There is a divide among Republicans. The major issues of the campaign year will be jobs and the economy, two areas where Mitt Romney happens to excel — he has successfully come out early and made these issues the cornerstone of his campaign. Although the other candidates touched on economic issues, they’ve focused on social, moral and religious issues to appeal to their Republican base in the primaries and to Tea Party members. These platforms and “Romneycare” are Romney’s weaknesses. But if he wins the nomination, and has a well organized, media-driven, well-funded and highly focused campaign, the economy and jobs will be the concerns that dominate in the general election.
The Democrats have a problem. The economy is President Obama’s area of weakness. He has not addressed it adequately — case in point: a continuing nine percent national unemployment rate, home foreclosures at record highs and a sluggish recovery. Obama cautions patience, as he has throughout his time in office, and is attempting to win over Wall Street and the business community, which will be difficult if Romney is the candidate. He has a well-organized, experienced, professional and very well funded campaign. He needs to defend his record in office. His hope is that one of the social conservatives wins the nomination. If so this this presents him with targets to attack and should make Obama the clear frontrunner. At present Obama and Romney are close in the polls with Romney actually slightly ahead in several.
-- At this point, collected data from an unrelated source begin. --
Calculated properties

formula  space group  system  method  remark  result
manganese gallium oxide(100) surface  Fd$\bar{3}$m  terminated by half a layer of Mn, with 2 O beneath  r²SCAN+U  -  E$_{surf}$ 1.31 J m⁻²
strontium metasilicate  P$\bar{1}$  interstitial Sr (Sr$_{\mathrm{i}}$), in the growth that favours it most  r²SCAN with HSE06 band edges  further charges may be stable  ΔE$_{f}$(q = +2) with the Fermi energy at the VBM -4.60 eV; ΔE$_{f}$(q = +1) with the Fermi energy at the VBM 0.13 eV; ΔE$_{f}$(q = 0) with the Fermi energy at the VBM 5.84 eV
Ba$_{4}$Pt(10$\bar{1}$) surface  P2/m  Ba-terminated, with Ba beneath  r²SCAN+rVV10  -  mean in-plane tensile surface stress 0.4 N/m
LuMnRh2  Fm-3m  -  r2SCAN meta-GGA  -  shortest Lu–Rh bond length 2.76 Å; shortest Mn–Rh bond length 2.76 Å
Sc$_{3}$ZrAl$_{8}$(0001) surface  R3m  Sc-terminated, with Al, Sc, 3 Al and Sc beneath  r2SCAN meta-GGA  -  work function Φ 3.59 eV
Ba2AsSe3Br  Pnma  interstitial H  r²SCAN+rVV10 with HSE06 band edges  -  number of singly occupied orbitals in the +1 charge state 0.00; number of singly occupied orbitals in the 0 charge state 1; number of singly occupied orbitals in the -1 charge state 0.00
indium gallium zinc oxide  P2/m  pair made of N replacing O and a Ga vacancy (N$_{\mathrm{O}}$–V$_{\mathrm{Ga}}$), an ordered alloy  HSE06 hybrid DFT  the host may rearrange around N_O–v_Ga(+2)  metastable (+3/+2) triple donor level above the valence band 0.36 eV; metastable (+3/+2) triple donor level below the conduction band 2.62 eV
Ge(TeO$_{3}$)$_{2}$  P2$_{1}$/c  O vacancy (V$_{\mathrm{O}}$), site 4e at 0.19 0.09 0.24  HSE06 hybrid DFT  -  (+2/+1) double donor level above the valence band 2.28 eV; (+2/+1) double donor level below the conduction band 3.09 eV; (+1/0) donor level above the valence band 2.45 eV; (+1/0) donor level below the conduction band 2.93 eV
Na$_{4}$Ag$_{2}$BiP  Amm2  neutral P vacancy (V$_{\mathrm{P}}$), P-rich  r2SCAN meta-GGA  -  E$_{f}$ 2.26 eV
CaSiN2  Pbca  interstitial Si, in the growth that favours it most  r²SCAN with HSE06 band edges  -  ΔE$_{f}$(q = -3) with the Fermi energy at the VBM 16.74 eV; ΔE$_{f}$(q = -4) with the Fermi energy at the VBM 21.05 eV
Pb3SI3Br  P21/m  (100) surface, ending in I over I and Pb, from the bulk band edges  HSE06 hybrid DFT  -  ionization potential 6.59 eV
dicalcium diborate  P2$_{1}$/c  neutral O vacancy (V$_{\mathrm{O}}$), site 4e at 0.47 0.55 0.6, O-rich  r2SCAN meta-GGA  -  E$_{f}$ 5.94 eV
wurtz-stannite Cu$_{2}$HgSiS$_{4}$  -  Ni replacing Cu (Ni$_{\mathrm{Cu}}$)  DD-RSH-CAM  -  (+1/0) donor level above the valence band 1.93 eV; (+1/0) donor level below the conduction band 0.22 eV
huntite-type cerium scandium borate(10$\bar{1}$1) surface  -  O-terminated, with O and B beneath, from the bulk band edges  HSE06 hybrid DFT  -  ionization potential 6.41 eV
Gd2WO6  P212121  (001) surface, ending in O over O, O and W, from the bulk band edges  HSE06 hybrid DFT  -  ionization potential 8.71 eV
BaLu$_{2}$O$_{4}$  Pnma  Ce replacing Lu (Ce$_{\mathrm{Lu}}$), site 4c at 0.07 0.25 0.39  r²SCAN with HSE06 band edges  further charges may be stable  free-to-bound emission linewidth at 300 K (hole capture in charge state 0) 0.62 eV
CaPd$_{5}$P$_{2}$(001) surface  Immm  CaPd-terminated, with 2 Pd beneath and, on the other side, terminated by 2 Pd, with 2 P beneath  r2SCAN meta-GGA  -  mean surface energy γ 1.18 J m⁻²; mean surface stress (f$_{xx}$ + f$_{yy}$)/2 (tension positive) 0.8 N/m
ZnSnP$_{14}$  Pnma  As replacing P (As$_{\mathrm{P}}$), site 8d at 0.14 0.05 0.12, in the growth that favours it most  r²SCAN with HSE06 band edges  -  ΔE$_{f}$(q = 0) with the Fermi energy at the VBM 0.10 eV
monoclinic HfO2  P21/c  Sc on Hf's site next to Sc on Hf's site  PBE0  the host may rearrange around Sc_Hf–Sc_Hf(+1); the host may rearrange around Sc_Hf(+1)  binding energy of the complex ((Sc$_{\mathrm{Hf}}$–Sc$_{\mathrm{Hf}}$)$^{+1}$ formed from Sc$_{\mathrm{Hf}}^{0}$ + Sc$_{\mathrm{Hf}}^{+1}$, positive = bound) 1.41 eV
α-ZrSi  Pnma  dilute Co solute  r2SCAN meta-GGA  it replaces Si; with a chemical potential of -1.24 eV for the replaced atom  ΔH$_{sol}$ (elemental solute reference) 0.18 eV
gallium sesquitelluride  Cc  F replacing Te (F$_{\mathrm{Te}}$), site 4a at 0.13 0.42 0.36  r²SCAN+rVV10 with HSE06 band edges  -  (+1/-1) transition level above the valence band 0.57 eV; (+1/-1) transition level below the conduction band 0.78 eV
hexagonal-diamond germanium  -  -  r²SCAN with HSE06 band edges  -  p-type doping limit above the VBM -1.72 eV; n-type doping limit below the CBM -0.68 eV
In$_{7}$GaP$_{8}$  F$\bar{4}$3m  P on the In site (P$_{\mathrm{In}}$), site 4a at 0 0 0  r²SCAN+rVV10 with HSE06 band edges  further charges may be stable  (+2/+1) double donor level above the valence band 0.92 eV; (+2/+1) double donor level below the conduction band 0.49 eV; (+1/0) donor level above the valence band 1.16 eV; (+1/0) donor level below the conduction band 0.25 eV
PuHBrCl  R3m  -  HSE06 hybrid DFT  -  theoretical 1L band gap 3.24 eV
MgBeSi$_{2}$P$_{4}$  I$\bar{4}$  C replacing P (C$_{\mathrm{P}}$)  r²SCAN with HSE06 band edges  further charges may be stable  (0/-1) acceptor level above the valence band 0.26 eV; (0/-1) acceptor level below the conduction band 1.71 eV
manganese(II) metasilicate clinopyroxene(100) surface  -  terminated by half a layer of Mn, with 2 O, O and Si beneath, from the bulk band edges  HSE06 hybrid DFT  -  electron affinity (EA) 0.45 eV
wurtzite gallium mononitride  -  pair made of Fe replacing Ga and Ge replacing Ga (Fe$_{\mathrm{Ga}}$–Ge$_{\mathrm{Ga}}$)  HSE06 hybrid DFT  -  binding energy of the complex (Fermi level at the valence band maximum, positive = bound) 0.01 eV; binding energy of the complex (Fermi level in the middle of the gap, positive = bound) 0.01 eV; binding energy of the complex (Fermi level at the conduction band minimum, positive = bound) 0.55 eV; binding energy of the complex (neutral defects, positive = bound) 0.99 eV
γ-tellurium(IV) oxide  -  Nb replacing Te (Nb$_{\mathrm{Te}}$)  r²SCAN with HSE06 band edges  further charges may be stable  0–0 transition energy for hole capture starting from charge state -1 2.26 eV; relaxation energy for hole capture in charge state -1 1.12 eV; luminescence band maximum for radiative capture of a hole by the defect with charge -1 1.14 eV; free-to-bound emission linewidth at 300 K (hole capture in charge state -1) 0.61 eV
half-Heusler TbNiSb(110) surface  F$\bar{4}$3m  TbNiSb-terminated, with TbNiSb beneath  r2SCAN meta-GGA  -  E$_{surf}$ 1.37 J m⁻²
AgAsS(010) surface  Pnma  terminated by half a layer of AgAsS, with AgAsS beneath  r2SCAN meta-GGA  -  mean in-plane tensile surface stress 0.5 N/m
CdBe$_{4}$Te$_{5}$(1110) surface  I$\bar{4}$m2  Te-terminated, with CdBe$_{4}$Te$_{3}$ beneath, from the bulk band edges  r²SCAN+rVV10  -  ionization potential 5.21 eV
alpha-quartz germanium(IV) oxide  P3$_{1}$21  Ge vacancy (V$_{\mathrm{Ge}}$)  HSE06 hybrid DFT  v_Ge can rearrange into a lower defect  metastable (0/-1) acceptor level above the valence band 3.72 eV; metastable (0/-1) acceptor level below the conduction band 1.75 eV; metastable (-1/-2) double acceptor level above the valence band 3.33 eV; metastable (-1/-2) double acceptor level below the conduction band 2.13 eV; metastable (-2/-3) triple acceptor level above the valence band 4.99 eV; metastable (-2/-3) triple acceptor level below the conduction band 0.48 eV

Cd4TeS3 (P-43m), +2.4% uniaxial strain along [111] | DFT (LDA) (remark: without LO-TO splitting) | ω$_{max}$(Γ): 272 cm-1
orthorhombic WTiO$_4$ (Cmmm) | DFT-PBE | cell volume per atom: 11.1 Å^3/atom
orthorhombic ordered BiSc$_2$In$_{0.5}$Ga$_{0.5}$N$_4$ (Cmmm) | SevenNet-0 (machine-learned potential) | bulk modulus B: 184 GPa
orthorhombic LiAuS$_2$ (Pnnm) | mBJ (remark: doubtful) | directional harmonic mean hole mass ⟨1/m$_h$*⟩⁻¹: 1.790 m0
orthorhombic VOSe (Cmmm) | DFT-PBEsol | a: 6.411 Å | lattice parameter b: 8.906 Å | cell length c: 2.923 Å | crystallographic density D$_x$: 5.808 g/cc | mean nearest-neighbor separation: 2.098 Å | smallest first-neighbour distance of selenium: 2.422 Å
AlB2-type niobium diboride | PET-OMat-S (machine-learned potential) (remark: without LO-TO splitting) | ω$_{max}$(Γ): 767 cm-1
Mg2SiGeO6 (Cm) | DFT-PBEsol | formation enthalpy: -2.55 eV/atom
rhombohedral Ga$_7$P$_5$As$_2$ (R3m), (10$\bar{1}$0) biaxial strain, ε$_∥$ = +3%, ε$_⊥$ = 0 | DFT-PBE | mean nearest-neighbor separation: 2.435 Å | smallest first-neighbour distance of phosphorus: 2.427 Å | largest P–ligand distance in the first coordination shell: 2.458 Å
InAlSb2 (P-4m2), -1% biaxial strain in the (110) plane | revPBE | calculated band gap: 0.62 eV
monoclinic ordered In$_{0.5}$Al$_{1.5}$O$_3$ (Cm), +1.6% (010) biaxial strain | DFT-r2SCAN | largest O–ligand distance in the first coordination shell: 2.190 Å | strain along the (010) plane normal: -0.844 %
Al2S2Se, sheet | DFT-PBEsol | ionization potential (IP): 4.08 eV
γ-TiAl (P4/mmm) | DFT-PBEsol | lowest optical phonon frequency at Γ (imaginary shown as negative): 270.7 cm-1
tetragonal ZnSn$_3$O$_4$ (P4mm) | rev-vdW-DF2 | a: 3.869 Å | cell length c: 9.450 Å | crystallographic density D$_x$: 5.700 g/cc | mean nearest-neighbor separation: 2.157 Å | smallest first-neighbour distance of oxygen: 2.007 Å | largest O–ligand distance in the first coordination shell: 2.266 Å
tetragonal Tc$_2$Al (I4/mmm), -0.75% uniaxial deformation along [001] | PET-OMAD-S (machine-learned potential) | lowest optical phonon frequency at Γ (imaginary shown as negative): 263.4 cm-1
Y2BiSbO7 (Imma), +1.8% shear strain between [001] and [010] | DFT-PBE | calculated band gap: 2.75 eV
tetragonal Zn$_3$SeTe$_2$ (I$\bar{4}$m2) | B3LYP | calculated band gap: 2.38 eV
tungsten ditelluride, freestanding sheet | DFT-PBEsol (remark: without LO-TO splitting) | ω$_{max}$(Γ): 249 cm-1
rhombohedral ordered Sn$_{0.2}$Si$_{0.8}$C (R3m) | LAK | directional harmonic mean hole mass ⟨1/m$_h$*⟩⁻¹: 0.625 m0
A-lanthanum oxide | rSCAN | calculated band gap: 4.26 eV [experiment: band gap 6.0 eV]
orthorhombic CSi$_5$ (Cmc2$_1$) | DFT (LDA) | cell volume per atom: 17.2 Å^3/atom
hexagonal molybdenum phosphide (P$\bar{6}$m2), -1.5% (0001) biaxial strain | DFT-r2SCAN | electronic density of states near the Fermi level (within about 0.2 eV): 0.342 states/eV per atom | Fermi velocity averaged over the Fermi surface: 6.848 10⁵ m/s | E$_{strain}$: 8.525 meV per atom | mean in-plane normal stress in the tension-positive convention: -6.410 GPa
hexagonal Co$_6$TiSiGe$_5$ (P6mm), +1.5% uniaxial deformation along [0001] | DFT-PBEsol | a: 4.904 Å | cell length c: 7.730 Å | crystallographic density D$_x$: 8.175 g/cc | mean nearest-neighbor separation: 2.426 Å | smallest first-neighbour distance of silicon: 2.525 Å | largest Si–ligand distance in the first coordination shell: 2.570 Å
rhombohedral copper cobaltite (R3m), +1% uniaxial deformation along [0001] | DFT-PBEsol | calculated band gap: 0.00 eV [experiment: unstrained CuCo2O4 (spinel, Fd-3m): optical gap 1.38 eV (powder, direct transition, 32 nm crystallites, diffuse reflectance)]
CdCl2, sheet | DFT-HSE06 | ionization potential (IP): 9.00 eV
ScTaP2 (P3m1) | DFT-PBEsol | electronic density of states near the Fermi level (within about 0.4 eV): 0.329 states/eV per atom | energy difference ΔE with respect to the P$\bar{6}$m2 arrangement having 30% dissimilar-atom pairs: 13.65 meV per atom
Sr3Pb3Nb4S16 (C2/m) | DFT (LDA) (remark: doubtful: it includes the strain energy of another functional's geometry) | formation enthalpy: -1.08 eV/atom
Ga4PAs3 (Pc), +2% biaxial strain in the (010) plane | DFT-PBEsol | cell volume per atom: 22.6 Å^3/atom
trigonal lanthanum scandate (P3m1) | MACE-MPA-0 (machine-learned potential) (remark: without LO-TO splitting) | ω$_{max}$(Γ): 621 cm-1
orthorhombic NbMo (Cmmm) | BLYP (remark: without LO-TO splitting) | ω$_{max}$(Γ): 221 cm-1
indium phosphide | PBE+D3(BJ) | cell volume per atom: 25.4 Å^3/atom [experiment: volume 25.03 Å³/atom (diffraction)]
orthorhombic ordered PdGe$_{0.5}$Si$_{0.5}$ (Pmc2$_1$) | PET-OMat-S (machine-learned potential) | polycrystalline shear modulus in the Voigt-Reuss-Hill approximation: 45.15 GPa | Young's modulus E in the Hill approximation: 121.7 GPa
ZrSi3Ge4 (Pm) | DFT-PBE | Zr-site bond length averaged over the 4 nearest neighbours: 2.807 Å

At the PBEsol + spin-orbit coupling + Landauer transport level, the bcc W(110) / one sheet of graphene / bcc W(110) junction (listed from the bottom up, matched at 8:11:8 surface cells, strained by up to 2%, each crystal's close-packed rows turned from the last one's by 11° then 11°, taking the sheet's zigzag rows) (remark: the same calculation in r2SCAN missed its lab check on sharp joins of pure metals; an idealized interface; a layer is distorted or partly rebuilt) shows a RA of 3.00 fΩ m², an average probability of electron reflection of 69.5 % and an areal Landauer conductance of 0.2320 ×10¹⁵ S/m².
According to r2SCAN-D4//ωB97X-D3(BJ), the process NbF$_5$(AsH$_3$)(g) + e⁻ → NbF$_4$(AsH$_3$)(g) + F⁺(g) + 2e⁻ (remark: not checked against measurements) has a thermodynamic threshold energy at 0 K of 23.08 eV.
At the r²SCAN level, Bi-substituted 3C-SiC (F-43m) at a doping level of 1.8×10²¹ atoms/cm³ (3.7% of C lattice positions) (periodically repeated neutral dopants, lattice constants fixed at the undoped r2SCAN values, no SOC) (remark: not checked against measurements) shows a number of free electrons per dopant atom of 1.
According to rev-vdW-DF2, Cu(111) with subsurface interstitial N (2.0 N atoms/nm², lowest-energy site within 2.15 Å below the surface) has a lowest of the three vibrational frequencies of N (host atoms fixed) of 432 1/cm, a N vib. freq. (fixed host, 2nd highest of 3 modes) of 508 1/cm and a N vibrational frequency (highest of three modes, frozen lattice) of 513 1/cm.
At the HSE level, a manganese substitutional (MnSi) in silicon (lowest-energy configuration for each charge state) shows a CTL (0/-1) referenced to the valence band edge, cell volume changed hydrostatically by -1.5% of 0.631 eV, a CTL (0/-1) referenced to the valence band edge, cell volume changed hydrostatically by +1.5% of 0.625 eV, a (0/-1) transition level above the valence band maximum under -2% biaxial (001) in-plane strain, for the lowest-energy orientation of 0.650 eV and a (0/-1) transition level above the valence band maximum under +2% biaxial (001) in-plane strain, for the lowest-energy orientation of 0.393 eV.
At the scalar-relativistic r2SCAN level, a free pair of neutral chromium and rhodium atoms (lowest electronic state found, positive when Rh carries the partial positive charge) shows a dipole at 1.2 Å internuclear separation of -0.62 D, a dipole at 1.3 Å internuclear separation of -0.73 D, a dipole at 1.4 Å internuclear separation of -0.80 D, a dipole at 1.5 Å internuclear separation of -0.94 D, a dipole at 1.6 Å internuclear separation of -0.34 D and a dipole at 1.8 Å internuclear separation of -0.64 D.
According to RPBE on rescaled rev-vdW-DF2 geometries, Nb-doped Ir(111) (one substitutional Nb in the topmost layer) (remark: the same calculation in rev-vdW-DF2 missed its lab check on pure metals) has an E$_{sub}$ (Nb replacing Ir, solid Nb and Ir as references) of -1.78 eV and a segregation energy relative to the equivalent site 4.4 Å below the surface (negative if this site is favored) of 0.24 eV.
At the scalar-relativistic r2SCAN level, an isolated pair of neutral N and K atoms (lowest electronic state found, classical scattering by the repulsive part of the potential, K striking N at rest, by laboratory energy) (remark: not checked against measurements) shows a nuclear stopping cross section at 379 eV of 298 eV Å², a nuclear stopping cross section at 1137 eV of 519 eV Å², a nuclear stopping cross section at 3791 eV of 735 eV Å² and a nuclear stopping cross section at 11374 eV of 866 eV Å².
According to GGA-PBEsol, atomic sulfur adsorbed on the (111) surface of elemental silver [Fm-3m] (unreconstructed, with the A step (close-packed, with a square microfacet), on the vicinal (557) surface with terraces 14.1 Å wide, one S per 8.6 Å of step, with S at the step, in an hcp hollow, bonded to 1 Ag of the step's foot and 2 Ag of the terrace) (remark: not checked against measurements; on a coarse k-mesh; may be a saddle) has an energy above the most favorable binding site at the step of 0.48 eV.
At the one-shot HSE06 on r2SCAN+rVV10 orbitals and geometries level, a free-standing (-111) slab of monoclinic (P21/c) Hf$_{0.5}$Zr$_{0.5}$O$_2$ with 10 cation layers (alternating Hf and Zr planes, bare surfaces) (remark: not checked against measurements; the k-mesh can miss a band edge) shows an E$_{vac}$ − E$_{CBM}$(bulk) at the surface with the higher vacuum level of 2.53 eV and a depth of the bulk conduction band minimum below vacuum on the lower-vacuum-level side of 2.48 eV.
According to PBE0-D3(BJ)/SMD//B3LYP-D4, the Si–N bond-breaking reaction between HF and Si(NH$_2$)F$_2$-N(SiH$_3$)$_2$ (silicon nitride in the cluster approximation) under aqueous conditions (1 M etchant, 3 more waters treated explicitly, associative channel) (remark: this method missed its lab check; the change with temperature is unreliable; ωB97M-V's Si-N barriers are far below those from measured etch rates) has a log10 of the Eyring rate constant per bond (s⁻¹) at 80 °C and 1 M etchant of 5.4.
At the PBE0-D3(BJ) level, gaseous Ga(dmap)3 (dmap: 1-dimethylamino-2-propoxo) shows a molecular dipole moment of 0.97 D, a HOMO energy level of -6.11 eV, a calculated E$_{gap}$ (HOMO-LUMO) of 5.89 eV, a zero-point vibrational energy of 1363.0 kJ mol⁻¹, an entropy at 298 K and standard pressure of 730 J/(mol K) and a strongest infrared absorption peak, harmonic wavenumber of 3009 1/cm.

As we may have seen some of last night, what tactics do candidates use in early debates to standout against the competition?
The Republican candidates need to establish name recognition, introduce themselves to the electorate, present a coherent policy program, build a campaign organization, present themselves as “presidential” and define their appeal to their constituency of greatest strength. Ron Paul is a libertarian and has a well-defined constituency. Herman Cain is an ego candidate, unknown and with no chance of success. The others are different shades of social conservatives from Michelle Bachmann to Tim Pawlenty. They will be fighting each other for the same voters, all to Romney's benefit.
In your opinion, who emerged as strongest Republican candidate from this debate?
Romney did exactly what he had to do and did it well. In a state like New Hampshire that is far more concerned with jobs and the economy than social and fundamentalist issues, he solidified his front-runner status and began to build his national appeal. In a poll published immediately prior to the debate, Romney had a little over 40 percent of New Hampshire's Republican support — no other candidate has as much as 10 percent. With this debate performance, he helped himself in the short- and long-run.
Michelle Bachmann, a Tea Party favorite, made an effective entrance onto the national stage and may have kept Sarah Palin out of the race. The other potential frontrunner, Tim Pawlenty, who has received publicity from his family finances and his previous marital history, needs to refine and refocus his message and his delivery, given his tentativeness on some questions. Right now, it looks like Romney will maintain the lead with Bachmann adding some life to the race if she can organize the conservative Tea Party Republicans effectively.